--- ACTIVITY ---
Using the text about Stormont and the Northern Ireland protocol, answer these questions, numbering the answers the same way.
1. Where is Jayne Doherty from?
2. To which candidate did she put her question?
3. With whom does Sunak want to explore further negotiations?

By contrast, it was the first question asked of Liz Truss by a member of the audience, who challenged her directly: “I noticed in your speech you didn’t mention the stalemate at Stormont.”

Truss’s answer — as was Sunak’s when asked a similar question — was, broadly, that “fixing” the Northern Ireland protocol would fix Stormont.

Jayne Doherty from Armagh, who put the question to Sunak, said she had done so because it was “the most pressing question… how are you going to put all these great policies in if the government doesn’t sit? It’s a daily topic of frustration for people in Northern Ireland, so I wanted to hear both of the candidates’ answers to that.”

And what did she think of them? They didn’t understand, she said, that it was just “a lot more complicated… I felt they talked about the protocol and [were] quite naive, that they think fixing the protocol will fix powersharing in Northern Ireland.”

This does not bode well for the autumn, when some heavy lifting will be required from the new prime minister — and, presumably, a new Northern secretary — if Stormont is to be resurrected.

Nor does the way in which they plan to “fix” the protocol by ensuring the passage of controversial legislation in parliament which will allow the UK to unilaterally abandon parts of the protocol.

Sunak also wants to explore further negotiations with the EU while Truss’s promise that she will “unlock the opportunities of Brexit” ignores the opportunities that have come Northern Ireland’s way due to its unique position under the protocol.

--- GIVEN DATA ---

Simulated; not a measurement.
{"step": "CCH2CH2CO* + O* → CCHCH2CO* + OH*", "face": "Ru(0001)", "about": "Part of a network of reactions for the thermal atomic layer deposition of Ru on itself. The slab was cut from the crystal at rev-vdW-DF2's lattice (a = 2.711, c = 4.276 Å), and is 6.4 Å thick, with its lowest 50% of atoms held. In rev-vdW-DF2's tests of this slab with Cl, CO and an adatom, a finer k-mesh than the energies' moved an energy of adsorption by up to 0.01 eV (0.5%), a wider cell (where the site was the same) by 0.01 eV (0.6%), and more held layers by 0.07 eV (3.3%), where the percentages are of those energies' mean size.", "method": "Plane-wave PAW DFT in our DFT code. rev-vdW-DF2 made the structures and vibrations, from starts that learned potentials proposed, and r²SCAN+rVV10, optB88-vdW and RPBE are single points on those structures. optB88-vdW is close kin to rev-vdW-DF2, so their agreement shows little, and RPBE has no dispersion, so it binds large fragments too weakly. A star marks what is adsorbed. Each fragment is alone in its cell on a clean face, where a film that grows is crowded and rough. Energies are electronic, with no zero-point energy unless they say so. The slab is Ru64, with its lowest 32 atoms held, in a cell of 1.02 nm² by 22.5 Å, with a dipole correction. Its k-mesh is 2×2 shifted for structures and 3×3 shifted for energies, which are extrapolated from a Gaussian smearing of 0.2 eV. Each energy had a search for lower electronic states. rev-vdW-DF2's also tested for a magnet, and the other methods have spin only where it found one. Reactants and products are each at their lowest found, and apart, from runs that aren't among those timed here. Atoms count as bonded within 1.22 times the sum of their covalent radii plus 0.1 Å, and hollows of different stacking aren't told apart.", "search": "The learned potential PET-MAD began 18 scans and 40 guesses with the bonds half made, and refined the lowest, which it also tried at 24 other places. Another learned potential climbed from 32 copies of the lowest tops. DFT tried 3 of the lowest paths, and a lower one may exist. Moves between sites and conformers are taken to be faster than the step. One calculator jumped between all these structures, which is the likely cause of any warning on its trajectory's energy.", "known_errors": ["Against 15 barriers of small molecules on Ru, Rh, Ir and NiAl, derived from measurements (three are those of functionals that match molecular beams, one of them RPBE), the mean absolute error was 0.41 eV (46% of the mean size) in rev-vdW-DF2, 0.50 (55%) in r²SCAN+rVV10, 0.35 (39%) in optB88-vdW and 0.16 (18%) in RPBE. On average rev-vdW-DF2 put the 7 from the gas 0.56 eV (77%) too low, the 5 splittings on the surface 0.29 eV (31%) too low and the 3 recombinations 0.28 eV (22%) too high. In rev-vdW-DF2, 29 differences between them of over 0.2 eV (0.87 on average) were 58% off, and 86% had the right sign. So rev-vdW-DF2 missed our pass mark (0.2 eV and 25%, with differences under 50% off and 85% right in sign). RPBE met it. Trends between faces are barely tested. No measured case had a halogen, a precursor or a large ligand, or was on Mo or a silicide.", "A random 162 steps were searched again on PET-MAD alone, about three times as hard and from another seed. In rev-vdW-DF2 its top was over 0.1 eV lower (about 14% of a typical barrier) in 24, and that much higher in 11. Only 10 of the lower ones were converged saddles that lead to the products, and those were at most 0.5 eV lower.", "As a test of the program alone, VASP made r²SCAN+rVV10 single points on the same structures for 83 steps of smaller fragments without spin. Its barriers differed from our DFT code's by a mean 0.003 eV (0.5% of their mean size), and by at most 0.01."], "outcome": "The top is a saddle that was converged on DFT's forces, with a negative curvature along its mode. DFT relaxations from its two sides gave the structures before and after it.", "top_above_the_reactants_eV": {"rev-vdW-DF2": 1.57, "r²SCAN+rVV10": 1.68, "optB88-vdW": 1.67, "RPBE": 1.75, "range": "0.18 eV, 11% of their mean size (0.11 eV without RPBE)"}, "reaction_energy_eV": {"rev-vdW-DF2": 0.67, "r²SCAN+rVV10": 0.73, "optB88-vdW": 0.75, "RPBE": 0.86, "range": "0.19 eV, 25% of their mean size (0.08 eV without RPBE)", "signs": "agree"}, "rates": {"about": "By transition-state theory, at kT/h over the highest in free energy of the top and the two sides, with no tunnelling, diffusion or count of equivalent paths. Where two fragments meet, a constant is per site, and is to be multiplied by both coverages. The adsorbate's atoms vibrate harmonically on a rigid slab, with imaginary modes and those under 50 cm⁻¹ raised to that, which understates the entropy of what is loosely bound.", "°C": [200, 300, 400], "forward": {"rev-vdW-DF2_zero_point_change_to_the_top_eV": -0.16, "rev-vdW-DF2_prefactor_over_the_top_at_300_°C_per_s": "3.3e+12", "log10_rate_constant_per_s": {"rev-vdW-DF2": [-2.5, 0.1, 2.0], "r²SCAN+rVV10": [-3.6, -0.8, 1.2], "optB88-vdW": [-3.6, -0.7, 1.3], "RPBE": [-4.4, -1.4, 0.7], "range": [1.9, 1.5, 1.3], "range_without_RPBE": [1.1, 0.9, 0.8]}}, "backward": {"rev-vdW-DF2_zero_point_change_to_the_top_eV": -0.09, "rev-vdW-DF2_prefactor_over_the_top_at_300_°C_per_s": "2.2e+12", "log10_rate_constant_per_s": {"rev-vdW-DF2": [3.8, 5.2, 6.3], "r²SCAN+rVV10": [3.3, 4.8, 5.9], "optB88-vdW": [3.5, 5.1, 6.1], "RPBE": [3.9, 5.4, 6.4], "range": [0.6, 0.6, 0.5], "range_without_RPBE": [0.5, 0.4, 0.4]}}}, "in_rev-vdW-DF2": {"apart": {"CCH2CH2CO*": "C to 3 Ru; C to 1 Ru; O to 1 Ru", "O*": "O to 3 Ru", "CCHCH2CO*": "C to 3 Ru; C to 1 Ru; C to 2 Ru; O to 1 Ru", "OH*": "O to 3 Ru"}, "along_the_path": {"before": {"eV_against_the_top_on_the_structures_mesh": -1.22, "parting_C2–H4_Å": 1.1, "forming_H4–O10_Å": 3.55, "bonded": "C to 3 Ru; C to 1 Ru; O to 1 Ru; O to 3 Ru"}, "top": {"eV_against_the_top_on_the_structures_mesh": 0.0, "parting_C2–H4_Å": 1.44, "forming_H4–O10_Å": 1.33, "bonded": "C to 3 Ru; C to 1 Ru (×2); O to 1 Ru; O to 2 Ru"}, "after": {"eV_against_the_top_on_the_structures_mesh": -0.85, "parting_C2–H4_Å": 3.66, "forming_H4–O10_Å": 0.97, "bonded": "C to 3 Ru; C to 1 Ru; C to 2 Ru; O to 1 Ru; O to 3 Ru"}}, "at_the_top": {"bonds_to_the_slab_Å": {"C1–Ru(s)": [1.97, 2.02, 2.04], "C2–Ru(s)": [2.44], "C8–Ru(s)": [2.03], "O9–Ru(s)": [2.12], "O10–Ru(s)": [2.02, 2.06]}, "own_bonds_Å": {"C1–C2": 1.45, "C2–C5": 1.53, "C5–C8": 1.51, "C8–O9": 1.27}, "bader_charge_e": -1.53, "bader_charges_e": {"C1": -0.5, "C2": -0.16, "C5": 0.04, "C8": 0.58, "O9": -1.06, "O10": -0.9}, "work_function_eV": {"clean": 5.3, "with_it": 4.87}, "d_band_centre_of_the_bonded_atoms_when_clean_eV": -1.46, "largest_move_of_a_slab_atom_Å": 0.16, "wavenumbers_cm-1": "1547i 110 159 204 235 311 338 365 379 406 464 508 543 573 666 831 891 935 1005 1083 1106 1174 1181 1243 1300 1374 1382 2913 2984 3024", "structure_Å": "C1 0.00 0.00 1.25; C2 -0.95 -0.10 2.34; H3 -0.85 -0.94 3.03; H4 -2.31 -0.06 1.89; C5 -1.08 1.29 2.99; H6 -0.26 1.44 3.70; H7 -2.03 1.46 3.52; C8 -0.91 2.31 1.88; O9 -1.25 3.52 2.08; O10 -3.50 0.48 1.60; Ru(s) -1.44 -0.76 0.04; Ru(s) 1.40 -0.75 0.07; Ru(s) -0.03 1.72 0.14; Ru(s) -1.39 4.01 0.02; Ru(s) -4.10 -0.69 0.07; Ru(s) -2.82 1.64 0.04"}}, "run_times": ["a search for a fragment's poses with the learned potential PET-MAD (73 atoms): 465 s on 16 vCPUs (AMD EPYC).", "a search for a step's saddles with the learned potential PET-MAD (74 atoms): 416 s on 16 vCPUs (AMD EPYC).", "rev-vdW-DF2 search for a saddle and its ends in our DFT code, with the learned potential PET-MAD choosing the steps, 2 runs (74 atoms): 431 to 2,251 s each on 16 vCPUs (AMD EPYC, Intel Xeon).", "rev-vdW-DF2 relaxation of a slab in our DFT code (64 atoms): 29 s on 16 vCPUs (AMD EPYC).", "rev-vdW-DF2 single point on a slab in our DFT code, with a search for lower electronic states, 3 runs (64 to 74 atoms): 16 to 358 s each on 16 vCPUs (AMD EPYC, Intel Xeon).", "r²SCAN+rVV10 single point on a slab in our DFT code, with a search for lower electronic states, 2 runs (64 to 74 atoms): 130 to 177 s each on 16 vCPUs (AMD EPYC).", "optB88-vdW single point on a slab in our DFT code, with a search for lower electronic states, 2 runs (64 to 74 atoms): 32 to 50 s each on 16 vCPUs (AMD EPYC).", "RPBE single point on a slab in our DFT code, with a search for lower electronic states, 2 runs (64 to 74 atoms): 24 to 123 s each on 16 vCPUs (AMD EPYC, Intel Xeon).", "searches for saddles and their ends with a learned potential, and not DFT (74 atoms): 10 s on one shared H100.", "rev-vdW-DF2 force constants of an adsorbate by finite differences in our DFT code, 2 runs (74 atoms): 640 to 814 s each on 16 vCPUs (AMD EPYC, Intel Xeon)."]}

--- COMPLETED EXERCISE ---
1. Armagh.
2. Sunak.
3. The EU.